- **Problem statement**
Answer these from the forum posts about Buckley's sailing books and cabin fever.
(a) What kind of book is "Airborne" said to be?
(b) Which title was downloaded into an iPad?
(c) According to the last line of the posts, what do wires snap like?

(Supplied text)

Contributing Partner
If you want to feel like a better sailor than somebody, there's always William F. Buckley, Jr's "Airborne," a sailing memoir in his wonderfully eccentric style. Buckley was the chief loon back when when public intellectuals were simultaneously entertaining and childish, and whatever you think about his idea of a republic he was a master polymath. Very inattentive to adventure details, however, knocked the tops off his masts under a bridge and once while at Yale crashed his plane on the lawn at Vasser (I think it was, and I think it was a Aircoup)) after seven whole hours of instruction (I think it was). Everyone on TV today, and in life as a matter of fact, seems dreary by comparision.
I always enjoyed his speaking style, smug and funny. On your suggestion I downloaded "Atlantic High" into my iPad. Couldn't find "Airborne" on iBooks.
 

Gary Holford

Member II
I sympathize on the cabin fever. Up here the lack of snow has been a disappointment and a buzzkill to snowmobiling. And usually if it isn't snowing then it's really cold which is only good for making ice, freezing water lines and staying in bed reading. Earlier we were getting "frost quakes" and they tend to happen during those quiet peaceful moments, i.e. 2AM when you are sailing thru dreamland and then suddenly smashing into a reef.

Oh and don't try working on the boat's electrical, wires snap like toothpicks.

(End Supplied text)
(Dataset content)

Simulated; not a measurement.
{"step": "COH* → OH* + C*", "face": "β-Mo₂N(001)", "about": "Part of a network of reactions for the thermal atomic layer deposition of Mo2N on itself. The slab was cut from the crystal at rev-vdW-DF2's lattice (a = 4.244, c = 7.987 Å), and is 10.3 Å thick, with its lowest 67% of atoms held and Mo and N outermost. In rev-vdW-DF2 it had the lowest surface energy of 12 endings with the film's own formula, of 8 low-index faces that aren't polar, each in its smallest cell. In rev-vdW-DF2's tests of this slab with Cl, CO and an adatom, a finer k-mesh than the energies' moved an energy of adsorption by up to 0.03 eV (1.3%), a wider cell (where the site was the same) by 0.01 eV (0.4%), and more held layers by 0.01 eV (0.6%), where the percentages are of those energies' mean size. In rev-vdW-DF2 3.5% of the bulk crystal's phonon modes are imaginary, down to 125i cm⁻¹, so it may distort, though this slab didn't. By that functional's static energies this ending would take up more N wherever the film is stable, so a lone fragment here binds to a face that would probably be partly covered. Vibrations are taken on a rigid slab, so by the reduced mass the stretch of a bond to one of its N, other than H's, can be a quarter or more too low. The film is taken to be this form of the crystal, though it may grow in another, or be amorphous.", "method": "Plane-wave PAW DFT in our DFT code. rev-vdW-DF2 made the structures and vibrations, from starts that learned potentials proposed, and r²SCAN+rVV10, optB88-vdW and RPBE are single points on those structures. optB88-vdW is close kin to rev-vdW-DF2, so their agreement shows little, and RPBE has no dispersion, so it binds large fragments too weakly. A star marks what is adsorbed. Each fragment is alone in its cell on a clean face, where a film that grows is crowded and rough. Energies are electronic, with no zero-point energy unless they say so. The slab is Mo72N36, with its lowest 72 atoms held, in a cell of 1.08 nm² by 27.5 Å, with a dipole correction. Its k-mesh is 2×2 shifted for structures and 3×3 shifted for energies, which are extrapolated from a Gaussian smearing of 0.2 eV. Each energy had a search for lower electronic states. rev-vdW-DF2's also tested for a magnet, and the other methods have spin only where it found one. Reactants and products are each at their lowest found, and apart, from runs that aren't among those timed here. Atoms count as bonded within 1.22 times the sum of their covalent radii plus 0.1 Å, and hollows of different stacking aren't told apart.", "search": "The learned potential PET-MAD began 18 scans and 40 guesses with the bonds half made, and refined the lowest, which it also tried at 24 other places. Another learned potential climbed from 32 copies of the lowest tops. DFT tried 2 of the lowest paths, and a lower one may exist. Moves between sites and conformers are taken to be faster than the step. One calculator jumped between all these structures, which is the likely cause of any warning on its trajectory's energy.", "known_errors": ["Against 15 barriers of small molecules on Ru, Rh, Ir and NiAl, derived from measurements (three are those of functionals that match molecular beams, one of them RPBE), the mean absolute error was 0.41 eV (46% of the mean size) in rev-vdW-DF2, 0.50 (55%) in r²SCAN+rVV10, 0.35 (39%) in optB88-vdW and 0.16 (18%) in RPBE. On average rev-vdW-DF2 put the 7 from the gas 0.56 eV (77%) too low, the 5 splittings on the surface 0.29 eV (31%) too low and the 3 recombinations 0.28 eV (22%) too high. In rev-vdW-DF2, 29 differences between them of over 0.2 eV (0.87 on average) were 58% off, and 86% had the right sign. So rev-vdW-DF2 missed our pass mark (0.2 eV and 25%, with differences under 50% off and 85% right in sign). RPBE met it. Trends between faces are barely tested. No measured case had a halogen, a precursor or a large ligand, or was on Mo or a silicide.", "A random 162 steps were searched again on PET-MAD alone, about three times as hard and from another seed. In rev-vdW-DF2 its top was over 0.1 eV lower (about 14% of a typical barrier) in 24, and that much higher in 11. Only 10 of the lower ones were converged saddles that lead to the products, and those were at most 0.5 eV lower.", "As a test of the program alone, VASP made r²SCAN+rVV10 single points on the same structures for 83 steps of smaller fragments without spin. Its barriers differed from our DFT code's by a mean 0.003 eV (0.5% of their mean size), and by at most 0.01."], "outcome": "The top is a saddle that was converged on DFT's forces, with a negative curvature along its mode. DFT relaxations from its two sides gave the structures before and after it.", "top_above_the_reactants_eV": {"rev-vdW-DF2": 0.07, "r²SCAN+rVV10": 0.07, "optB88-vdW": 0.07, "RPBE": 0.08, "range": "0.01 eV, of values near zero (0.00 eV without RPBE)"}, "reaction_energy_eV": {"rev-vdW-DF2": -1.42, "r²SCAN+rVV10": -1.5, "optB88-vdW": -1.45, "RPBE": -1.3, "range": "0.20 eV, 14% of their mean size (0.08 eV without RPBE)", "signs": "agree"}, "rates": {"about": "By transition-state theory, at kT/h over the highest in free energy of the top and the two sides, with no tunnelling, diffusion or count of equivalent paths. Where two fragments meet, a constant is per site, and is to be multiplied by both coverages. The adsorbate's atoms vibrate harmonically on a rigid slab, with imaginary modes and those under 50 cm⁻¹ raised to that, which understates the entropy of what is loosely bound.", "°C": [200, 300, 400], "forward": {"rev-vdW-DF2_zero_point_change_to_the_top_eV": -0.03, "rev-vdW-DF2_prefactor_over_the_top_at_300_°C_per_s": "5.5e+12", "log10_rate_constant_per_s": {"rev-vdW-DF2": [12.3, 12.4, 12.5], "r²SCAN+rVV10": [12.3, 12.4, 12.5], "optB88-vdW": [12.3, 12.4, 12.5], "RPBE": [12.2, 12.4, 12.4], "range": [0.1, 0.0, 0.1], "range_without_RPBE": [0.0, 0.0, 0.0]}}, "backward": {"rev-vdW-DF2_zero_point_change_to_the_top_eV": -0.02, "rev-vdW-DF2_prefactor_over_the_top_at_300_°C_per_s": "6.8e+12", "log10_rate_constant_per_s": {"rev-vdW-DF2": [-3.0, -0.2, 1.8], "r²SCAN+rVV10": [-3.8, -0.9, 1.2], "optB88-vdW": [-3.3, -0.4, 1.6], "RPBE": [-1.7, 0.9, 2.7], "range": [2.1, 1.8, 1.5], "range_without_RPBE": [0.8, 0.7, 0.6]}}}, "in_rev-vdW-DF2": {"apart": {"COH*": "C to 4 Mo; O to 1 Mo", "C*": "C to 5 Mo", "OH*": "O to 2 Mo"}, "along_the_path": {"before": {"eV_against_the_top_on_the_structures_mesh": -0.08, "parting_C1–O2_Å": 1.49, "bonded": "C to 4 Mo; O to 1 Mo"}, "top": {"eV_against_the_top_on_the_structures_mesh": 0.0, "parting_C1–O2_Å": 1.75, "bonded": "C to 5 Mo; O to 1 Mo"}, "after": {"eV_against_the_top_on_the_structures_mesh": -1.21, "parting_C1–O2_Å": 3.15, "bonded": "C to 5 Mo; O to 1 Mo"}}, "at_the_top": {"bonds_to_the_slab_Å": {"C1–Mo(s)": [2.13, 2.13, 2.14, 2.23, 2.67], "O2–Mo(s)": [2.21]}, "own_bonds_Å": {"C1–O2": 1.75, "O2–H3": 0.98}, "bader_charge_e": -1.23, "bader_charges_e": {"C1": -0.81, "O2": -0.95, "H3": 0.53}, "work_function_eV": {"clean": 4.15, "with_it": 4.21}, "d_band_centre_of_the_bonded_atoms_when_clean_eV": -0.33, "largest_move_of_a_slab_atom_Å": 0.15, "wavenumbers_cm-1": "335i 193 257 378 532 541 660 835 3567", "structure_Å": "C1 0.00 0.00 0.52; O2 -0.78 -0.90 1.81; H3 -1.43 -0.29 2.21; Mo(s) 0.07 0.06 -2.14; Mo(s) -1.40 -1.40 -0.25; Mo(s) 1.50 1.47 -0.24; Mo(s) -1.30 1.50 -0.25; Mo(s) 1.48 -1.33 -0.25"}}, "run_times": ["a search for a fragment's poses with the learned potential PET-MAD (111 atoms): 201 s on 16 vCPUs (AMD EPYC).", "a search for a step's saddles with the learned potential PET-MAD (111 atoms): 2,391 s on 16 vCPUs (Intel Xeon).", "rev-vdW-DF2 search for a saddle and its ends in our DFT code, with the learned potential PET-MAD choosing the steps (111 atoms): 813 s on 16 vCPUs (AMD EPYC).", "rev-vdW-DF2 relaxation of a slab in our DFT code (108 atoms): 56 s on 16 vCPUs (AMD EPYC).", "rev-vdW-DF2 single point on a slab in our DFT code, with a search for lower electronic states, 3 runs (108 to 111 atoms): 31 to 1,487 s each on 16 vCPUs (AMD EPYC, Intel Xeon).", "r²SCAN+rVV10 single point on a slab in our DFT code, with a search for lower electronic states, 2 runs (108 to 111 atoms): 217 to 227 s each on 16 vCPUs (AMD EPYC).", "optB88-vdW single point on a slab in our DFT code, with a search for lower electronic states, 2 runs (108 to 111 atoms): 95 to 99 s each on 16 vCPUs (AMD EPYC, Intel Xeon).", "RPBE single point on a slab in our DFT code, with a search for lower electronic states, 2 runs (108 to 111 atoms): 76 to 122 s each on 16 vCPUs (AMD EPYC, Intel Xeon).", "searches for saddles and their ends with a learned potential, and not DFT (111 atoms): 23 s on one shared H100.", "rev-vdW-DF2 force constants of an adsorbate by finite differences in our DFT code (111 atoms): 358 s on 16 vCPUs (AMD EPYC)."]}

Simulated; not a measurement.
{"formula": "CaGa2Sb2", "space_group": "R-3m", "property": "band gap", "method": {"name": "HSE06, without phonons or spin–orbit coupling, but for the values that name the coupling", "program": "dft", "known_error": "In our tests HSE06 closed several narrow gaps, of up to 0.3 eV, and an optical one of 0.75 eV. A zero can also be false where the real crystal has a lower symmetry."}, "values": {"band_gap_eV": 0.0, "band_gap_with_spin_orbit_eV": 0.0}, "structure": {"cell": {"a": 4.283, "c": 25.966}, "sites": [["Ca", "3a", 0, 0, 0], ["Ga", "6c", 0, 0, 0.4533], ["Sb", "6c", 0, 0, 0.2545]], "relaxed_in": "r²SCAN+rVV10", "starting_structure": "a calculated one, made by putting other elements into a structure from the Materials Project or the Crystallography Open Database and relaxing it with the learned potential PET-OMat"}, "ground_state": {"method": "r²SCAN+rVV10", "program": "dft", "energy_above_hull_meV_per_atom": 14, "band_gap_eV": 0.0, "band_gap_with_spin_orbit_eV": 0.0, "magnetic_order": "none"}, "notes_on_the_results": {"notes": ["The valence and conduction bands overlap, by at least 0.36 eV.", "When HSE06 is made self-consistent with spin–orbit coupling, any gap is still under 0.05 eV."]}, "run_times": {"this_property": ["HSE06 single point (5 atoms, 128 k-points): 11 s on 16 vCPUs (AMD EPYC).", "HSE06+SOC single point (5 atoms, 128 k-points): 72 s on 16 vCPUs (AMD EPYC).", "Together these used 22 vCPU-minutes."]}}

(End Dataset content)
(Dataset content)

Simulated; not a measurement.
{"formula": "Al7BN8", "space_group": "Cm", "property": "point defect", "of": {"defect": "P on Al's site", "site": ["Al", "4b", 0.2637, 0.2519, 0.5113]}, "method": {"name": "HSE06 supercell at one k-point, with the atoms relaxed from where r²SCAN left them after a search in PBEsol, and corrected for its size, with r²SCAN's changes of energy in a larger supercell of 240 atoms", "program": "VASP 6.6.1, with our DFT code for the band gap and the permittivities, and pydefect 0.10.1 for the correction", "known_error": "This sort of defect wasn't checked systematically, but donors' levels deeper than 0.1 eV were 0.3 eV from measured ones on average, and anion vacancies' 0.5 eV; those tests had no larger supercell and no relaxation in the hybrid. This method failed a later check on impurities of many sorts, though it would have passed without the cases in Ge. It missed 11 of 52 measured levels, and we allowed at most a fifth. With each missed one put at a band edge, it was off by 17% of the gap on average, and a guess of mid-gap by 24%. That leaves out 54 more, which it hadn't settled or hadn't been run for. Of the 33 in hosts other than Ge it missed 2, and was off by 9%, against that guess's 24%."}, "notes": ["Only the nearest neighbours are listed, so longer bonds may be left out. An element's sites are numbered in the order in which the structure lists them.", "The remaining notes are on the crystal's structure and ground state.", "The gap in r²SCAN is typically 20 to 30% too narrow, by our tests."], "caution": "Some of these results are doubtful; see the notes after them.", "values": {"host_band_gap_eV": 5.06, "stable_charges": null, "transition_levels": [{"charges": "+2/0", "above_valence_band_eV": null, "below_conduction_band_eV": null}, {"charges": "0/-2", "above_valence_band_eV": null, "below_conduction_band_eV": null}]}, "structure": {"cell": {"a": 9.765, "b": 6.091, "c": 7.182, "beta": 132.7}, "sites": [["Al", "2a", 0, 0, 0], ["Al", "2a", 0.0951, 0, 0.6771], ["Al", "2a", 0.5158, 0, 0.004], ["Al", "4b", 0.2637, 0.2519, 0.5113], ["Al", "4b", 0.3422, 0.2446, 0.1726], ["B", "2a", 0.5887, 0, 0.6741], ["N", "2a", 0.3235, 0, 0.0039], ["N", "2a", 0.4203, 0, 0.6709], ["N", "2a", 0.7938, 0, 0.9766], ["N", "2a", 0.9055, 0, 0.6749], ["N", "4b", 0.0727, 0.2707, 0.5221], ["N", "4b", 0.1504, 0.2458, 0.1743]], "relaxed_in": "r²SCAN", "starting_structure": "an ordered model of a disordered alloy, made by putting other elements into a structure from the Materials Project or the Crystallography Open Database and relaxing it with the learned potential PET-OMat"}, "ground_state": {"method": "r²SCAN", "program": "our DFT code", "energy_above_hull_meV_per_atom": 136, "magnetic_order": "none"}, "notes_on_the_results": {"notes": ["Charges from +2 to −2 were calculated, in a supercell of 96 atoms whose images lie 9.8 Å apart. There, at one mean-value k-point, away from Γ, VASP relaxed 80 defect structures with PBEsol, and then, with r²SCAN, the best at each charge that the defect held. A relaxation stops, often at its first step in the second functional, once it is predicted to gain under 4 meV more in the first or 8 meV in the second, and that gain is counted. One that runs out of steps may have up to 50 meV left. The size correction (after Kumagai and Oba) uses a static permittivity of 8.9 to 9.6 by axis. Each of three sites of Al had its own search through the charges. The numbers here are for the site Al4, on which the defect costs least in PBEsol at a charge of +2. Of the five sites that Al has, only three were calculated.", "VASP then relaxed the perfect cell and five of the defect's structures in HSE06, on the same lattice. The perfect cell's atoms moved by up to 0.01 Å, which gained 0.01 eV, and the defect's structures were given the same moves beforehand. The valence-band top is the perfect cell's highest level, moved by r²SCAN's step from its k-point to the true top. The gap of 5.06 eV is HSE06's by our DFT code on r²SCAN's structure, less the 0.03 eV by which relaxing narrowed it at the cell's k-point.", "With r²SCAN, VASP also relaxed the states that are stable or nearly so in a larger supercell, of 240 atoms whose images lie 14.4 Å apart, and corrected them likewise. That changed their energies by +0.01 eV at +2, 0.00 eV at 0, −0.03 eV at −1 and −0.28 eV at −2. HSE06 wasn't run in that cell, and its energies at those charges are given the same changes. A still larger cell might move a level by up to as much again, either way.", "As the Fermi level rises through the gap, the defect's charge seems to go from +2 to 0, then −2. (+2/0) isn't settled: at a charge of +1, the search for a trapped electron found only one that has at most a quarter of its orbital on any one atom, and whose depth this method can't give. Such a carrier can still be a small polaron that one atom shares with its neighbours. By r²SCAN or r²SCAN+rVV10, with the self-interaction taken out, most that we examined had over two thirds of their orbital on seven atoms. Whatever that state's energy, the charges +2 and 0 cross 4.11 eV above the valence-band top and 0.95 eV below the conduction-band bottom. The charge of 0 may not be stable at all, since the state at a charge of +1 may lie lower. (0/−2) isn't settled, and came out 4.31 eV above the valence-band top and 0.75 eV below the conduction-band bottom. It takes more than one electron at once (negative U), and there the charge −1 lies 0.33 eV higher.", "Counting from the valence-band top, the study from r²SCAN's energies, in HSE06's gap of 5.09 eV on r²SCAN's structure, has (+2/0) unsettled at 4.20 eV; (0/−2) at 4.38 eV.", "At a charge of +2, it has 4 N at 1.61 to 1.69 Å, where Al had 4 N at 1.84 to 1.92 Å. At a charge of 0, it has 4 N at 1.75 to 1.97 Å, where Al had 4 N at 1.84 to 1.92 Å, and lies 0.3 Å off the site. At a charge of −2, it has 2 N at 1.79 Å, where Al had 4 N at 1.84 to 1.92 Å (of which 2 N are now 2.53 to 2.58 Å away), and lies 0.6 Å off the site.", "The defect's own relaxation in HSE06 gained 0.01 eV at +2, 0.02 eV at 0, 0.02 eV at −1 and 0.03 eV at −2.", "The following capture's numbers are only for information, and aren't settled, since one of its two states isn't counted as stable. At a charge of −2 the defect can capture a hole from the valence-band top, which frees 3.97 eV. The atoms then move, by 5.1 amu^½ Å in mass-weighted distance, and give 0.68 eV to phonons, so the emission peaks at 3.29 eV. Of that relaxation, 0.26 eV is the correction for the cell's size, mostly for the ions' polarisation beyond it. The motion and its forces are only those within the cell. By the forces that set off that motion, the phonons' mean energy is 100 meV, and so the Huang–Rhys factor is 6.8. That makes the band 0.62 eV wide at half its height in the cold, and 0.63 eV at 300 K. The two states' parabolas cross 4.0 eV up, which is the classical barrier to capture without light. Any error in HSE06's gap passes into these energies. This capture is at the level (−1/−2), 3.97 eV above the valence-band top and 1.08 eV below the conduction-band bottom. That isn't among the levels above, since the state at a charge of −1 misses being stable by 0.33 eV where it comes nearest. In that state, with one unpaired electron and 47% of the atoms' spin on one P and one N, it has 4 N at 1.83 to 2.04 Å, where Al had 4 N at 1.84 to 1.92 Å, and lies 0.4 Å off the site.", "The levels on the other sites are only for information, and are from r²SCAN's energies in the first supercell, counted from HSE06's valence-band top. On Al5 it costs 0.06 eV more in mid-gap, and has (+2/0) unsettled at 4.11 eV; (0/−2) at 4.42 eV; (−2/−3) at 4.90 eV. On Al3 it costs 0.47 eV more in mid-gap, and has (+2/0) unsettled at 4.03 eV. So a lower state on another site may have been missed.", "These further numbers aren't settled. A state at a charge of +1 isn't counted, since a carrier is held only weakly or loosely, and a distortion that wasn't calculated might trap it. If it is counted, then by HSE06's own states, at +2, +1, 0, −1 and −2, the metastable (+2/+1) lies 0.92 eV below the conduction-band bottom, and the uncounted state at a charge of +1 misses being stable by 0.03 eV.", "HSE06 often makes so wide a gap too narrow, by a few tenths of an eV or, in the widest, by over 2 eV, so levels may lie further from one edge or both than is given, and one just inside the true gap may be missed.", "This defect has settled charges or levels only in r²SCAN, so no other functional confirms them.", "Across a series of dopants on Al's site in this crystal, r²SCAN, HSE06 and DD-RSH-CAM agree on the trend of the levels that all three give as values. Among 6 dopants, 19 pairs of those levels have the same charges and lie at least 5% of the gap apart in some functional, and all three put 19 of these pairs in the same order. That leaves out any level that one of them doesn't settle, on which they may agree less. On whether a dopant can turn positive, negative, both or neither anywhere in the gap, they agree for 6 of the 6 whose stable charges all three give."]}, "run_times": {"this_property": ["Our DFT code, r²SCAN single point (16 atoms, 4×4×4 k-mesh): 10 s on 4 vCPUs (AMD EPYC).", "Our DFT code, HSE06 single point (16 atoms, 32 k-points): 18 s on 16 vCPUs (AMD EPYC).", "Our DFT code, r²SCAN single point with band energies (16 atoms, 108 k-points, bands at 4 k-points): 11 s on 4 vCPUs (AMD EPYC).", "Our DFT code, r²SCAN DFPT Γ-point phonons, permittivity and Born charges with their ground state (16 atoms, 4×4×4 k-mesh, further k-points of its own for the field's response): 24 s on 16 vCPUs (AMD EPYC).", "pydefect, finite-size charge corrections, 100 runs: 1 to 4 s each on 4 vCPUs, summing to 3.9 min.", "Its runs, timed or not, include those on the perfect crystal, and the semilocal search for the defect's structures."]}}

(End Dataset content)
(Dataset content)

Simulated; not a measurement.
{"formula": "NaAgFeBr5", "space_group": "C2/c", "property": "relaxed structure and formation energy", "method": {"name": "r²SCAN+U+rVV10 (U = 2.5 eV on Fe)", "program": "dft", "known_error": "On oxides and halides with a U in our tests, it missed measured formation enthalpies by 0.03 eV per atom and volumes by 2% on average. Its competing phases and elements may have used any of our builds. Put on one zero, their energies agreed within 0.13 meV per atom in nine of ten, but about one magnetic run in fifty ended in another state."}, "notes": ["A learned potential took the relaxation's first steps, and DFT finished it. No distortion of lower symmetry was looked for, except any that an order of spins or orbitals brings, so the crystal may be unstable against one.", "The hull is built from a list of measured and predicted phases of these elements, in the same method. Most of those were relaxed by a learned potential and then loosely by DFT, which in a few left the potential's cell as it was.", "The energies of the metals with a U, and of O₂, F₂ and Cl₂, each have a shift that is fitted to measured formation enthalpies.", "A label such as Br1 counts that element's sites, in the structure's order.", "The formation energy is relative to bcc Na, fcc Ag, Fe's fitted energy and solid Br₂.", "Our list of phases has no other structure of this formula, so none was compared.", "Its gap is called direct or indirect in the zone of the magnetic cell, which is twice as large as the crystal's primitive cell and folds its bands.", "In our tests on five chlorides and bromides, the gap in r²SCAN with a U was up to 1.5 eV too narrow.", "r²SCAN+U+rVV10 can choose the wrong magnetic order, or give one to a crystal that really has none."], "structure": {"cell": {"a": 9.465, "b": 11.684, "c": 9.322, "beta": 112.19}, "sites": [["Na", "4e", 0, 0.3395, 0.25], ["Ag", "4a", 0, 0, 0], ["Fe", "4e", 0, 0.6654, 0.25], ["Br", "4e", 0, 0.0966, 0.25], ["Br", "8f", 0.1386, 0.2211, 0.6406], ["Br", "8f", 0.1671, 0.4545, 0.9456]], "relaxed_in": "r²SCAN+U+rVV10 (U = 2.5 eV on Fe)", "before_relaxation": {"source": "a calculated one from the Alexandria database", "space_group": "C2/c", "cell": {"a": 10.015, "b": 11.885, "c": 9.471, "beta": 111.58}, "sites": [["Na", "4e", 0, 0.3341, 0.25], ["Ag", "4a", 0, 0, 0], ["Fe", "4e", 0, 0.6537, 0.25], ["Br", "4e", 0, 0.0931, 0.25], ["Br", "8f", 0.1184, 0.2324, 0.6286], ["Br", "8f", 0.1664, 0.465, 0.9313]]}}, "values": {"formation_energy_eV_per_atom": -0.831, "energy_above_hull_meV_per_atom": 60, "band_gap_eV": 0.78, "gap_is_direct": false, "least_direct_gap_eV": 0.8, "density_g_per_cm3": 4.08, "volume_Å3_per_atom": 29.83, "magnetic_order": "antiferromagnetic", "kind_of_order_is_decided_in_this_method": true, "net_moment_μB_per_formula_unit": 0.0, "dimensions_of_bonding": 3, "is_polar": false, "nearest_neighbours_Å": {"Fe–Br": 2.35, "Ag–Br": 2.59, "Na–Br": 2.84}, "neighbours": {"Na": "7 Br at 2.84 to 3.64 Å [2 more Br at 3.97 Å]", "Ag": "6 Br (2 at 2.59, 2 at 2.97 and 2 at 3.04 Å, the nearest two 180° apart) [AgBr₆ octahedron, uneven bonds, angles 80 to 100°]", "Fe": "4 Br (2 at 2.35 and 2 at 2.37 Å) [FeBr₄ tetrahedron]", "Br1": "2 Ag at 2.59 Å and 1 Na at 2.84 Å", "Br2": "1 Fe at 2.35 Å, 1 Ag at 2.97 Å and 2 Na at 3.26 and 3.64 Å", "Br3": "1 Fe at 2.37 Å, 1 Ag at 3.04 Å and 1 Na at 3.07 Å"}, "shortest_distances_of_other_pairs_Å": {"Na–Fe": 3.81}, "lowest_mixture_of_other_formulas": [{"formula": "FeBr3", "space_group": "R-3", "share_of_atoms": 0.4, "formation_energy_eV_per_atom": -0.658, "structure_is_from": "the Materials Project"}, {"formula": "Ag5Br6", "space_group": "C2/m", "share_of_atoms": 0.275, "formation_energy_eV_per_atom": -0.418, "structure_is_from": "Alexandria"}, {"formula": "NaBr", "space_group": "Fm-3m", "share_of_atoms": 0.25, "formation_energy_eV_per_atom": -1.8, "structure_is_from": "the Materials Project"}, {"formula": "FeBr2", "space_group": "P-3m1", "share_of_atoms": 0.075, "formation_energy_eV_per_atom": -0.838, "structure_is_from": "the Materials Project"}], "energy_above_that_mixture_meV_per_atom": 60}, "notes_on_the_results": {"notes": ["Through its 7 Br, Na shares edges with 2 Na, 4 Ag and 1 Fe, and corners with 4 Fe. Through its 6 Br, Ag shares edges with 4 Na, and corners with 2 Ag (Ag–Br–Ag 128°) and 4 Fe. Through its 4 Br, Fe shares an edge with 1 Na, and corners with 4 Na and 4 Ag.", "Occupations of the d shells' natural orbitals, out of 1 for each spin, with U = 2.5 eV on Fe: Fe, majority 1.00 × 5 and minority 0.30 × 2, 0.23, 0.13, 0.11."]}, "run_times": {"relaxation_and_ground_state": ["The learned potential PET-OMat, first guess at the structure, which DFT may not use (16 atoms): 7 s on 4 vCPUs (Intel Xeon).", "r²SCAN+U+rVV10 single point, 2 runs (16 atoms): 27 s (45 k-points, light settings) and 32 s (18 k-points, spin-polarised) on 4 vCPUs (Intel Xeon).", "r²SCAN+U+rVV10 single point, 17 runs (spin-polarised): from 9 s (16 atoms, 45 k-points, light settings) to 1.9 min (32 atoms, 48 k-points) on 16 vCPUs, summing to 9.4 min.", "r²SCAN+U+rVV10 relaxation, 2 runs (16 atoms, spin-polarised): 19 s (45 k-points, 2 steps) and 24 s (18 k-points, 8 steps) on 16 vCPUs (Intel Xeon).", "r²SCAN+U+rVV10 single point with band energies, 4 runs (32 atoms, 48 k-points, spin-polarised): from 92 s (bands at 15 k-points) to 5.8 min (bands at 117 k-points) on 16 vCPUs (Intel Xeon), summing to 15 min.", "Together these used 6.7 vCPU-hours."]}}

(End Dataset content)

- **Solution to this exercise**
(a) A sailing memoir.
(b) "Atlantic High".
(c) Toothpicks.